— Excerpt —
--------------------

Step 5: Save the extended movies metadata back to Nexus¶

In [ ]:

# We obtained a json array to be loaded
from urllib.parse import urlencode, quote_plus

def update_in_nexus(row):
    row["@type"]= "Movie"
    _id = nexus_df.loc[nexus_df['tmdbId'] == row['tmdbId'], 'movie_nexus_Id'].iloc[0]
    rev = nexus_df.loc[nexus_df['tmdbId'] == row['tmdbId'], 'revision'].iloc[0]
    row["title"] = nexus_df.loc[nexus_df['tmdbId'] == row['tmdbId'], 'title'].iloc[0]
    row["genres"] = nexus_df.loc[nexus_df['tmdbId'] == row['tmdbId'], 'genres'].iloc[0]
    row["movieId"] = nexus_df.loc[nexus_df['tmdbId'] == row['tmdbId'], 'movieId'].iloc[0]
    row["imdbId"] = nexus_df.loc[nexus_df['tmdbId'] == row['tmdbId'], 'imdbId'].iloc[0]
    
    
    data = nexus.resources.fetch(org_label=org,project_label=project,resource_id=_id,schema_id="_")
    current_revision = data["_rev"]
  
    
    url = nexus_deployment+"/resources/"+org+"/"+project+"/"+"_/"+quote_plus(_id)
    row["_self"] = url
    nexus.resources.update(resource=row, rev=current_revision)
    
for item in updated_movies_json:
    update_in_nexus(item)
    

The data can now be listed with the casting metadata obtained from wikidata.

In [ ]:

# List movies with their casting names separated by a comma.

movie_acting_query = """
PREFIX vocab: <https://sandbox.bluebrainnexus.io/v1/vocabs/%s/%s/>
PREFIX nxv: <https://bluebrain.github.io/nexus/vocabulary/>
Select ?movieId ?title ?genres ?imdbId ?tmdbId (group_concat(DISTINCT ?castname;separator=", ") as ?casting)
 WHERE  {
   
    ?movie_nexus_Id a vocab:Movie.
    ?movie_nexus_Id vocab:casting ?cast.
    ?cast vocab:givenName ?givenName.
    ?cast vocab:familyName ?familyName.
    BIND (CONCAT(?givenName, " ", ?familyName) AS ?castname).
   
    ?movie_nexus_Id vocab:movieId ?movieId.
    ?movie_nexus_Id vocab:title ?title.
    ?movie_nexus_Id vocab:imdbId ?imdbId.
    ?movie_nexus_Id vocab:genres ?genres.
    OPTIONAL {
        ?movie_nexus_Id vocab:tmdbId ?tmdbId.
    }
}
Group By ?movieId ?title ?genres ?imdbId ?tmdbId
LIMIT 100
""" %(org,project)

nexus_updated_results = query_sparql(movie_acting_query,sparqlview_wrapper)
nexus_df_updated=sparql2dataframe(nexus_updated_results)
nexus_df_updated.head(100)

--------------------

— Work instruction —
Answer these questions using the Nexus movie metadata excerpt above.
1. What value does update_in_nexus assign to row["@type"]?
2. From what source was the casting metadata obtained?
3. What number follows LIMIT in movie_acting_query?

--------------------

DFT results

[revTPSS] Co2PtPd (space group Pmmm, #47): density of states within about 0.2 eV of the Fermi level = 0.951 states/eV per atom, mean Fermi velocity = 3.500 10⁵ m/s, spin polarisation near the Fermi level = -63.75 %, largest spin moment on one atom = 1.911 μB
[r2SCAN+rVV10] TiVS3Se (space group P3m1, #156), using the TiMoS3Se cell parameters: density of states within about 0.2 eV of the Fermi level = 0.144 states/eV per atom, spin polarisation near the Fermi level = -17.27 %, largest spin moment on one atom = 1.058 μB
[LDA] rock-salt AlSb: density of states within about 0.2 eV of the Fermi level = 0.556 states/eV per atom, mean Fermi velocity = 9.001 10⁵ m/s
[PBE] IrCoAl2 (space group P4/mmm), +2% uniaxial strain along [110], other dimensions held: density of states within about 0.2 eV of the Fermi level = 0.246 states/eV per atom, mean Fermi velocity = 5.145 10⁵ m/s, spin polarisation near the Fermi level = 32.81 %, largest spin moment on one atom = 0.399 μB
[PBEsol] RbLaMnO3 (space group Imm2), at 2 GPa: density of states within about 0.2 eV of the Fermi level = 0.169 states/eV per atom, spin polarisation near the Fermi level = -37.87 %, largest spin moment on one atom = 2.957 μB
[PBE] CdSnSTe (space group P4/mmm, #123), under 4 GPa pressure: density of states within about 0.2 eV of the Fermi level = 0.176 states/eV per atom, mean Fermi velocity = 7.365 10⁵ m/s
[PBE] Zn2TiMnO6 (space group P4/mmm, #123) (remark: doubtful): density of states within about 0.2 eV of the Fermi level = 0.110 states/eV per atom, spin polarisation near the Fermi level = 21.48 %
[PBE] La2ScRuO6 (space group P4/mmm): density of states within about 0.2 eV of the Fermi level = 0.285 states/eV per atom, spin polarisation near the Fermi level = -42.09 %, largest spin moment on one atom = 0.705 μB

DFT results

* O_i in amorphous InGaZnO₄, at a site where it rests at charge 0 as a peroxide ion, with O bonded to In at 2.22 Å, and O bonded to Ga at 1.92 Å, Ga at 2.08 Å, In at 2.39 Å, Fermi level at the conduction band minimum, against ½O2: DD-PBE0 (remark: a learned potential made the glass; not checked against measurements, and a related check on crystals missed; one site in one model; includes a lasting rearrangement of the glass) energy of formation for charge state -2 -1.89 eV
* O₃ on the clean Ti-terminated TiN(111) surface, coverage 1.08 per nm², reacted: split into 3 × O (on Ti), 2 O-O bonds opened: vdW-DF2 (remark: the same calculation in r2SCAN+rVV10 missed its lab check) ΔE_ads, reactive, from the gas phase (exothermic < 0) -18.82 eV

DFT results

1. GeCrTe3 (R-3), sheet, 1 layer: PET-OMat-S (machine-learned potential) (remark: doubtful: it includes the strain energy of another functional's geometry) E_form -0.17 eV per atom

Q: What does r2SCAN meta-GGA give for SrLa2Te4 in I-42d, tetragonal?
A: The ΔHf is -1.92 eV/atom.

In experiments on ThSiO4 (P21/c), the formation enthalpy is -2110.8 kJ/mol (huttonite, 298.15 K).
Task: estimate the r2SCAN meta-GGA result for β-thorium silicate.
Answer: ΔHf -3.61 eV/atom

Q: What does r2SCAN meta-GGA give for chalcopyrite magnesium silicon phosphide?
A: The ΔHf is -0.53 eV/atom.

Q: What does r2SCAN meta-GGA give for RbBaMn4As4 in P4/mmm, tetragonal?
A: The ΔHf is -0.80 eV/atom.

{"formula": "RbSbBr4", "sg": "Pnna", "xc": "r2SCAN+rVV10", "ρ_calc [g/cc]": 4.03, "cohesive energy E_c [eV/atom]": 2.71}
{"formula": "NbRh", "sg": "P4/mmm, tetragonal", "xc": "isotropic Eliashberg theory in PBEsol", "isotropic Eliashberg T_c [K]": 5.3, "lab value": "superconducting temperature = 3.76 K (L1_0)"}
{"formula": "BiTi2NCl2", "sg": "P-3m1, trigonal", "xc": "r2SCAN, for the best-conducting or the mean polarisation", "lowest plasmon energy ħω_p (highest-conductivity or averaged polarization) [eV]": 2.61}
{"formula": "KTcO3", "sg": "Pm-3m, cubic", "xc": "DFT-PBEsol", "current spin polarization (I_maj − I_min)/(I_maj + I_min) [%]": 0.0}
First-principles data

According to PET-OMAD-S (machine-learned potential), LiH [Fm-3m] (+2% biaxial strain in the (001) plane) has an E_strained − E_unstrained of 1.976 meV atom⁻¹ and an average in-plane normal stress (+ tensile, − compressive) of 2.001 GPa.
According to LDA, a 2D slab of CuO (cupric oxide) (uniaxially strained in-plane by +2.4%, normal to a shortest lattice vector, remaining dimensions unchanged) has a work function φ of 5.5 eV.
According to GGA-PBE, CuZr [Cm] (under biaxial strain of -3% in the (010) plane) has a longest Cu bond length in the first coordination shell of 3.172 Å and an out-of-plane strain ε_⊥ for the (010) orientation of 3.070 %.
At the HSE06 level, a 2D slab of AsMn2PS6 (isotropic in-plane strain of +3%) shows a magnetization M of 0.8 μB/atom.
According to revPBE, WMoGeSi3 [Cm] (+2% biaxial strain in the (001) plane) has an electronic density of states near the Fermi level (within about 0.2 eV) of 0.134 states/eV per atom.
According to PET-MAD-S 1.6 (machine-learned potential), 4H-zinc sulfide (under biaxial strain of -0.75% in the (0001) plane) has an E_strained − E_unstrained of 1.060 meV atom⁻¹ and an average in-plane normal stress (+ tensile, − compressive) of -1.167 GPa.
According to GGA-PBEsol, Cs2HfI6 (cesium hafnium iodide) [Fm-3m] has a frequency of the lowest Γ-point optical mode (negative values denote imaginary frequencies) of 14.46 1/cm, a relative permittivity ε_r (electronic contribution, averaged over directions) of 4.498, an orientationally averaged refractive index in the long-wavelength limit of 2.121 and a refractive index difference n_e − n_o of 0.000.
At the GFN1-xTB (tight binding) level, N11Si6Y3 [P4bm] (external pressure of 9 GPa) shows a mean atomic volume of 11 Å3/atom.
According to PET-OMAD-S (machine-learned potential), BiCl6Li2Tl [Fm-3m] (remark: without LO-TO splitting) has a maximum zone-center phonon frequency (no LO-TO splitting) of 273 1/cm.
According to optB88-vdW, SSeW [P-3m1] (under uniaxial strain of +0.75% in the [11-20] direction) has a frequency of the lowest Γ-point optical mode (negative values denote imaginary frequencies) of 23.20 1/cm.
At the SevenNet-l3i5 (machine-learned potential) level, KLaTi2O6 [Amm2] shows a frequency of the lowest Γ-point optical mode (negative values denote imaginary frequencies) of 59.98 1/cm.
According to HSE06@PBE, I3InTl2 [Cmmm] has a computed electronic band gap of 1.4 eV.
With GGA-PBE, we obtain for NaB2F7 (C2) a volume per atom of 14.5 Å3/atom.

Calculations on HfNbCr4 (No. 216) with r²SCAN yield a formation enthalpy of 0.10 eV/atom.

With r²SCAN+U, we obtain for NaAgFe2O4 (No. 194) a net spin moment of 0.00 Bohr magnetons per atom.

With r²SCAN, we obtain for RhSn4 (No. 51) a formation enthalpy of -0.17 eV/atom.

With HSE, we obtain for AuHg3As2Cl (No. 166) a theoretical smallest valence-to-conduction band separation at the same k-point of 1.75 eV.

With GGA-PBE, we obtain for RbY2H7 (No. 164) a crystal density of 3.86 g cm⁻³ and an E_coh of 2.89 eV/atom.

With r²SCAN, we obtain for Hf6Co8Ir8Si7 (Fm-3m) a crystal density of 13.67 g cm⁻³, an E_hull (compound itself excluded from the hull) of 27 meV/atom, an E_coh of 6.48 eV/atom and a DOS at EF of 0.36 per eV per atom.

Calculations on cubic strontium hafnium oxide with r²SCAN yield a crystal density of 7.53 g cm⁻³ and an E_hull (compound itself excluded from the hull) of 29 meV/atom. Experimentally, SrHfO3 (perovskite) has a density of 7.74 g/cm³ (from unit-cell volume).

--------------------

— Answer section —
1. It assigns the value "Movie".
2. The casting metadata was obtained from wikidata.
3. The number is 100.